The Solidaritätszuschlag ("Soli") is a 5.5% surcharge on German income tax, originally introduced to fund the reunification of East and West Germany. While most taxpayers were exempted from the Soli on wage income starting in 2021, it still applies in full to capital income taxed under the Abgeltungsteuer.

Impact on prediction market taxes

The Soli adds 5.5% on top of the 25% Abgeltungsteuer, bringing the effective rate on capital gains to approximately 26.375% (before any Kirchensteuer). For a trader with €10,000 in prediction market profits above the Sparerpauschbetrag:

  • Abgeltungsteuer: €2,500
  • Solidaritätszuschlag (5.5% of €2,500): €137.50
  • Total: €2,637.50

Future of the Soli

There is ongoing political debate about fully abolishing the Solidaritätszuschlag. However, as of 2025, it remains in effect for capital income including prediction market gains.

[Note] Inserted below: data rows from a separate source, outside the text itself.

1. K3I2Br [No. 164], (10-11) surface: DFT (r2SCAN) surface energy 0.19 J/m²
2. Mg3Ir2P2 [No. 12], (2 0 -1) surface: DFT (r2SCAN) surface energy 0.63 J/m²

Simulation summary

(131) Hf2Ga3Al surface [Cmmm, No. 65] / DFT (r2SCAN) / work function 4.3 eV
(0001) Sc5As4Te surface [P63/mmc, No. 194] / r2SCAN+rVV10 / work function 4.5 eV
(013) CsGaP surface [Immm, No. 71] / r2SCAN+rVV10 / work function 3.0 eV
(110) Ti6PtSb surface [Pm-3, No. 200] / DFT-PBEsol / work function 3.4 eV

How Germany's total tax rate compares

Germany's combined capital gains rate (Abgeltungsteuer + Soli + optional Kirchensteuer) of ~26.4–28.6% sits in the middle of European rates. For comparison:

  • Italy: 26% flat (imposta sostitutiva)
  • Netherlands: ~36% on deemed returns (Box 3)
  • Sweden: 30% flat (inkomst av kapital)
  • Ireland: 33% CGT
  • UK: Potentially 0% (gambling exemption)

Frequently asked questions

Can I avoid the Solidaritätszuschlag on prediction market gains?

No. Unlike wage income where the Soli was eliminated for most taxpayers in 2021, capital income remains fully subject to the surcharge. There is no exemption threshold for investment income.